» **TASK**
All that is needed is a count of the lines in this data that contain the word "smallest".

» **DATA TO USE**
1. La2MgRh3Ge4 (P-4m2): r2SCAN lightness (L*) 72, a* 4, b* 4, chroma in the CIE L*a*b* colour space 6
2. Sc₂Ru₃Si₅ (Ibam, No. 72): r2SCAN lightness (L*) 73, a* 0.00, b* -2, chroma in the CIE L*a*b* colour space 2
3. Pd5AgP2 (Immm): r2SCAN lightness (L*) 78, a* 1, b* 9, chroma in the CIE L*a*b* colour space 10
4. Ba₂Sn₆Bi (P3̄m1, No. 164): r2SCAN lightness (L*) 83, a* 2, b* 3, chroma in the CIE L*a*b* colour space 4
5. Y₂Pt₅Ga (I4mm, No. 107): r2SCAN lightness (L*) 82, a* -2, b* 2, chroma in the CIE L*a*b* colour space 3
6. Sr₂IrSi₂ (C2/m, No. 12): r2SCAN lightness (L*) 71, a* -1, b* 1, chroma in the CIE L*a*b* colour space 2
7. YMg₂Pd₄In (R3̄m, No. 166): r2SCAN lightness (L*) 80, a* 3, b* 15, chroma in the CIE L*a*b* colour space 16
8. SrMnFeC₂ (I4̄m2, No. 119): r2SCAN lightness (L*) 71, a* 0.00, b* 10, chroma in the CIE L*a*b* colour space 10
DFT results

Task: estimate the DFT (r2SCAN) result for an O atom (bonded to 1 In, 1 Ga and 1 Zn; 2.98 Å from the defect) at an O vacancy (charge 0; the missing O was bonded to 1 In, 1 Ga and 2 Zn; nearest metals Ga at 1.6 Å, Zn at 1.9 Å, Zn at 2.5 Å, In at 2.5 Å and Ga at 3.5 Å) in amorphous InGaZnO4 (cooled at 3 K/ps) (remark: such values missed their lab check; a learned potential made the glass).
Answer: oxygen-17 quadrupolar coupling C_Q 4.92 MHz and ηQ 0.80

- Y<sub>3</sub>GaC (Pm-3m): r²SCAN+rVV10 mass per unit volume 5.10 g/cm³, formation energy ΔE<sub>cp</sub> relative to the most competing phases 9 meV/atom, E<sub>coh</sub> per atom 5.37 eV/atom, density of states at the Fermi energy 0.07 per eV per atom
- ScGe<sub>3</sub> (Cmcm): DFT (LDA) mass per unit volume 6.26 g/cm³, formation energy ΔE<sub>cp</sub> relative to the most competing phases 13 meV/atom, density of states at the Fermi energy 0.33 per eV per atom
- Ag<sub>16</sub>Cu<sub>8</sub>PdP<sub>7</sub>Se<sub>32</sub> (P1): DFT-r2SCAN mass per unit volume 5.75 g/cm³, formation energy ΔE<sub>cp</sub> relative to the most competing phases 34 meV/atom, E<sub>coh</sub> per atom 3.06 eV/atom, density of states at the Fermi energy 0.00 per eV per atom
- vacancy-ordered double perovskite Rb2SnBr6 (Fm-3m): r²SCAN+rVV10 mass per unit volume 4.30 g/cm³, formation energy ΔE<sub>cp</sub> relative to the most competing phases -103 meV/atom, E<sub>coh</sub> per atom 2.96 eV/atom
Computed values

| Formula | Symmetry | System | Method | Remark | Result | expt. |
|---|---|---|---|---|---|---|
| Rb₂CdZrO₄ | I-4, No. 82 | - | optB86b-vdW | - | computed smallest direct gap 3.046 eV | - |
| BaCdAu₂Zn | F222, No. 22 | - | BEEF-vdW | - | volume 26.3 Å³/atom | - |
| ordered SbSeBr₀.₅Cl₀.₅ | Pm, No. 6 | - | r2SCAN+D3(BJ) | - | highest zone-centre vibration of the computed cell 220.2 cm⁻¹; energy of mixing from SbSeCl and SbSeBr in the P3m1 structure 1.246 meV/atom | - |
| SrAg₂Se₂ | P-3m1, No. 164 | - | r2SCAN+D4 | - | hole mass (harmonic mean over directions) 0.309 m_e | - |
| ordered GaP₀.₄As₀.₄Sb₀.₂ | I-4m2, No. 119 | - | r²SCAN | - | formation energy -0.40 eV/atom | - |
| Ba₂Ni₂Pt | P-3m1, No. 164 | - | GGA-PBEsol | - | volume 28.8 Å³/atom | - |
| Cd₄Hg₂STe₅ | P3m1, No. 156 | - | Stillinger-Weber (force field) | - | volume 32.2 Å³/atom | - |
| Lu₄Cu₄O₄SSe₃ | P4mm, No. 99 | - | PET-OMAD-S (machine-learned potential) | doubtful: it relaxed to a cell whose proportions differ from the given one's by over 8% | lowest optical phonon at the zone centre (negative if imaginary) 21.70 cm⁻¹ | - |
| hexagonal MnCoGe | P6₃/mmc, No. 194 | -3% [11-20] uniaxial strain | r²SCAN | - | magnetic moment 1.44 μB/atom | unstrained MnCoGe (Ni2In type, P63/mmc): saturation moment per atom = 0.9 μB |
| Hf₂C | P-3m1, No. 164 | - | r²SCAN | - | volume 16.5 Å³/atom | - |
| Hg5SSe4 | I-4m2 | - | r²SCAN | - | lowest optical phonon at the zone centre (negative if imaginary) 12.98 cm⁻¹ | - |
| Sr₂SF₂ | I4/mmm, No. 139 | - | GGA-PBEsol | - | static dielectric constant 13.5 | - |
| Sr₂IrRhIn₄ | Amm2, No. 38 | - | r2SCAN+rVV10 | - | density of states within about 0.2 eV of the Fermi level 0.490 states/eV per atom | - |
| CaGe2Zn2 | I4/mmm | on the lattice of CaCu2Zn2 | HSE12 | - | computed band gap 0.00 eV | - |
| ordered Sr₁.₅Ca₀.₅AuSb | P-4m2, No. 115 | - | HSE | - | computed band gap 0.71 eV | - |
| ordered Hg₀.₃₇₅Cd₀.₆₂₅S₀.₆₂₅Se₀.₃₇₅ | P3m1, No. 156 | - | PET-MAD-S 1.6 (machine-learned potential) | - | shear modulus (Hill average) 14.21 GPa; Young's modulus (Hill average) 39.20 GPa; elastic constant C11 74.28 GPa; elastic constant C12 47.93 GPa; elastic constant C13 39.65 GPa; elastic constant C33 83.24 GPa | - |
| Nb₃Ta₄Mo | P4/mmm, No. 123 | - | r²SCAN | - | formation energy -0.04 eV/atom | - |
| MgIn₂SeS₃ | P1, No. 1 | +3.6% strain along the [100] axis, no transverse cell relaxation | GGA-PBEsol | - | computed smallest direct gap 1.630 eV | - |
| Pt₃Cd | Cmmm, No. 65 | in the Pt₃In lattice | HSE | - | computed band gap 0.00 eV | - |
| perovskite KZnF₃ | - | - | PET-MAD-S 1.6 (machine-learned potential) | - | mean lattice thermal conductivity at 300 K 3.452 W/(m K); mean lattice thermal conductivity at 300 K with a single isotope of each element 3.464 W/(m K) | thermal conductivity = 5.5 W/(m K) (295 K) |
| TaNbCu3Al3 | P4mm | - | HSE | - | density of states within about 0.2 eV of the Fermi level 0.366 states/eV per atom | - |
| CaLa₃Al₈ | P3m1, No. 156 | - | PET-MAD-S 1.6 (machine-learned potential) | - | bulk modulus 55 GPa | - |
| AcAgOSe | P4/nmm, No. 129 | - | LDA | - | volume 19.8 Å³/atom | - |
| Ga | R-3m, No. 166 | - | GGA-PBEsol | - | volume 22.0 Å³/atom | Ga (Cmcm): volume = 18.63 Å³/atom (220 K, diffraction) |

» **RESPONSE BOX**
2